Odysseus and the Illiad
Few stories are as well known as the ones about the siege of mighty Troy and the travels of the Greek hero Odysseus.
Quite a few of the Greek myths tell how certain animals, flowers and other things came into being. We know most of these objects, but not many know how they came by their name. You’ve already read about the laurel tree, here are a few more examples.
Syrinx was a nymph, whom Pan desired. He chased her through fields and valleys and finally cornered her on a river’s bank. In her panic the nymph changed into a stand of reeds. Pan smiled and cut teh reed into several lenghts and tied them together. This way he could always play syrinx.
Amethyst was a young girl who rose early to get some water from the well. Here she met Dionysos and his leopards. The big cats ran towards the girl, to devour her. The gods intervened and changed her quickly into a lump of rock-crystal. Dionysos, feeling guilty wroung a hand ful of grapes over the rock, staining it with their juice for all eternity.

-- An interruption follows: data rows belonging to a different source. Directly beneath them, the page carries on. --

DFT results

[r2SCAN with spin–orbit coupling] B19 MoRh (space group Pmma) (remark: not checked against measurements; the lattice has imaginary phonons at 295 K in one or more functionals): ballistic conductance per unit area across the (111) plane = 1.24 ×10¹⁵ S/m², ballistic conductance per area, mean over all planes = 1.16 ×10¹⁵ S/m²
[DFT-r2SCAN] amorphous InGaZnO_x (In/Ga/Zn molar ratio 2/2/1), Ga atom (bonded to 4 O at 1.79 to 1.88 Å), defect-free, melt-quenched sample 1 (remark: such values missed their lab check; a learned potential made the glass): NQCC C_Q for Ga-71 = -24.0 MHz, EFG asymmetry parameter η = 0.26
[r2SCAN with spin–orbit coupling] LuGa3 (space group Pm-3m) (remark: not checked against measurements): total Fermi surface area, summed over both spins = 33.4 Å⁻², average Fermi velocity = 10.3 ×10⁵ m/s, g(EF), electronic density of states per atom at the Fermi level = 0.421 states/(eV atom)
[transition-state theory on r2SCAN+rVV10] amorphous HfO2 with 6.7 OH per nm², reaction [I]* + HfCp(NMe2)3 → NMe2* + [I]Hf(C5H5)(NMe2)2 (HfCp(NMe2)3 = (cyclopentadienyl)tris(dimethylamido)hafnium) at a full inhibitor layer of iodoethane (bound by EtI → C2H5* + I*; 1.7 per nm²), less one molecule per cell,, 1.19 nm² cell, gas at 10 Pa (remark: not checked against measurements; one patch of a glass that a learned potential made; with estimated vibrations): base-10 logarithm of the Arrhenius A factor for reaction from the adsorbed precursor state in s⁻¹ at 250 °C = 11.8, log10[k(250 °C)/s⁻¹] for the adsorbed precursor state reacting = -4.0
[DFT-HSE06] wurtzite BeO (space group P6_3mc), nickel in an interstitial position (Ni_i) (remark: a lower state may be missing; this method missed its lab check on levels): 0–0 transition energy for hole capture starting from charge state 0 = 5.35 eV, lattice relaxation energy for hole capture by the 0 charge state = 1.97 eV, average phonon energy for hole capture in charge state 0 = 78 meV, ΔEb (classical, nonradiative hole capture, q = 0) = 1.46 eV, emission peak energy for radiative hole capture in charge state 0 = 3.39 eV, emission linewidth at 300 K for hole capture by the 0 charge state = 0.97 eV
[DFT-HSE06] tetragonal (P42/nmc) ZrO2 with S on 6.25% of the anion sites, fully relaxed Zr32O60S4 supercell (remark: not checked against measurements; the tetragonal cell is distorted, and is tetragonal only on average): mean optical dielectric constant = 4.96
[optB88-vdW//r2SCAN+rVV10] amorphous Si3N4 with 4.3 NH2 and 4.3 NH per nm², reaction Zr(NMe2)4 → ZrC8H24N4* (in which the surface's N-Si bond parts; Zr(NMe2)4 = tetrakis(dimethylamido)zirconium), 1.16 nm² cell (remark: r2SCAN+rVV10 missed its lab check on barriers; its edge-sharing tetrahedra may be unusually reactive; one patch of a glass that a learned potential made; the slab has a lower form): surface reaction barrier starting from the adsorbed state = 1.27 eV, ΔE‡ relative to the separated reactants = -0.05 eV
[optB88-vdW//rev-vdW-DF2] reaction HMe-amd* → Me-amd* + H* on Ni-terminated δ-Ni2Si(100) (axes b < a < c), HMe-amd: N,N'-dimethylacetamidine, Me-amd: N,N'-dimethylacetamidinate (remark: the same calculation in rev-vdW-DF2 missed its lab check): activation barrier relative to the adsorbed reactant = 0.99 eV, ETS relative to the gas-phase reactant = -1.01 eV
[r2SCAN+rVV10//rev-vdW-DF2] the reaction NHNH* → 2 NH* on Hf/N-terminated HfN(100) (remark: the same calculation in rev-vdW-DF2 missed its lab check; the program warned about an electronic state): activation barrier relative to the adsorbed reactant = 1.07 eV, ETS relative to the gas-phase reactant = -2.42 eV
[CCSD(T)//ωB97X-D3(BJ)] the gas-phase dissociative electron attachment e⁻ + POF2 → POF + F⁻ (remark: not checked against measurements): thermochemical reaction threshold ΔE(0 K) = -0.18 eV
[DFT-r2SCAN] non-crystalline In2O3, O atom (bonded to 4 In; 3.11 Å from the defect) at an O vacancy holding one H (charge +1; as H on metal; the missing O was bonded to 4 In; nearest metals In at 2.0 Å, In at 2.5 Å, In at 2.6 Å, In at 3.0 Å and In at 3.7 Å) (remark: not checked against measurements; a learned potential made the glass; without the cell's charged background, about 0.2 eV higher per unit of positive charge; with the core hole its sign may differ): O 1s XPS binding energy shift (initial-state approximation) referenced to the mean of all O sites in the defect-free film = 0.15 eV, ΔEB(O 1s, initial state) with respect to the same site in the defect-free cell = -0.04 eV
[PBE0-D3(BJ)] gaseous Ru(iPrCp)2: molecular dipole = 0.32 D, highest occupied molecular orbital (HOMO) energy = -5.92 eV, calculated frontier orbital energy gap = 5.71 eV, ZPVE = 889.3 kJ mol⁻¹, standard molar entropy S°_m(298 K) = 541 J/(mol K), harmonic frequency of the mode with the highest IR intensity = 3127 1/cm
[PBEsol on r2SCAN geometries] the intrinsic stacking fault on (111) in a random fcc Cu0.75Pt0.25 alloy, without segregation (remark: the same calculation in r2SCAN missed its lab check): SFE = 65.8 mJ/m²
[r2SCAN+rVV10] bare Ir(111) facet, reaction Cl* + AlMe2* → AlMe2Cl (ligand's removal by a reducing agent's fragment; following AlMe2Cl → AlMe2* + Cl*; the grafted Al is bonded to three Ir of the surface), lateral cell area of 1.02 nm² (remark: not checked against measurements): energy barrier = 0.22 eV, Eb,rev referenced to the adsorbed products = 0.29 eV, overall energy barrier including desorption (largest rise from any state to a later one) = 2.41 eV
[optB88-vdW//r2SCAN+rVV10] m-ZrO2(-111) hydroxylated with 4.5 bridging OH nm⁻², reaction O-H* + Hf(NMe2)4 → O-Hf(NMe2)3* + HNMe2 (Hf(NMe2)4 = tetrakis(dimethylamido)hafnium) at a full inhibitor layer of bis(dimethylamino)dimethylsilane (bound by SiMe2(NMe2)2 + H* → SiC4H12N* + C2H7N; 2.3 per nm²), less one molecule per cell,, slab cell with a surface area of 1.33 nm² (remark: not checked against measurements): ΔE‡ relative to the separated reactants = -1.46 eV, surface reaction barrier starting from the adsorbed state = 0.50 eV, ETS(inhibited) − ETS(uninhibited), each at its best site = 0.76 eV, energy change of reaction from isolated reactants to adsorbed products = -1.99 eV, ΔE, separated reactants → separated products = -2.43 eV
[DFT-r2SCAN] Cu (space group Fm-3m), (111) cleavage through a layer of substitutional Al on Cu sites, Γ_Al = 4.52 nm⁻² (1 per 4 primitive 2D cells), cell charge q = 0, cleaved between atomic planes spaced by 2.06 Å: unrelaxed separation energy at an opening displacement of 0.25 Å = 0.284 J/m2, unrelaxed separation energy at an opening displacement of 0.45 Å = 0.696 J/m2, unrelaxed separation energy at an opening displacement of 0.65 Å = 1.123 J/m2, unrelaxed separation energy at an opening displacement of 0.9 Å = 1.594 J/m2, unrelaxed separation energy at an opening displacement of 1.4 Å = 2.256 J/m2, unrelaxed separation energy at an opening displacement of 2.2 Å = 2.759 J/m2
[DFT-PBEsol] isolated Ni atom on a single MoS2 layer, prior to any reaction with the substrate (remark: the same calculation in r2SCAN+rVV10 missed its lab check): Eb = E_slab + E_atom − E_slab+atom = 4.04 eV
[LAK on r2SCAN geometries] In-Zn-O in the amorphous phase (In:Zn at. ratio 1:2), O atom (bonded to 4 In; 2.73 Å from the defect) at an O vacancy holding two H (charge +2; as one H on metal and a hydroxyl; the missing O was bonded to 2 In and 2 Zn; nearest metals Zn at 2.0 Å, In at 2.1 Å, In at 2.6 Å, Zn at 3.0 Å and Zn at 3.0 Å) (remark: such values missed their lab check; a learned potential made the glass): ¹⁷O NMR quadrupolar coupling parameter C_Q = 4.09 MHz
[B2GP-PLYP-D3(BJ)//ωB97X-D3(BJ)] reaction IrO2Br2(g) → IrOBr2(g) + O(g) (remark: not checked against measurements; spin-contaminated): bond dissociation energy at 0 K = 3.17 eV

Arachnea was a common girl whose skills in spinning and weaving surpassed all. Challenged she said she could do this even better than Athena. Disguised as an old woman Athena warned her of the dangers of hubris. Arachnea persisted and Athena accepted the challenge. Arachnea’s work didn’t please the goddess, who beat her with the shuttle. The girl hanged herself and was transformed by Athena into the first spider, so she and her descendants could weave for all eternity.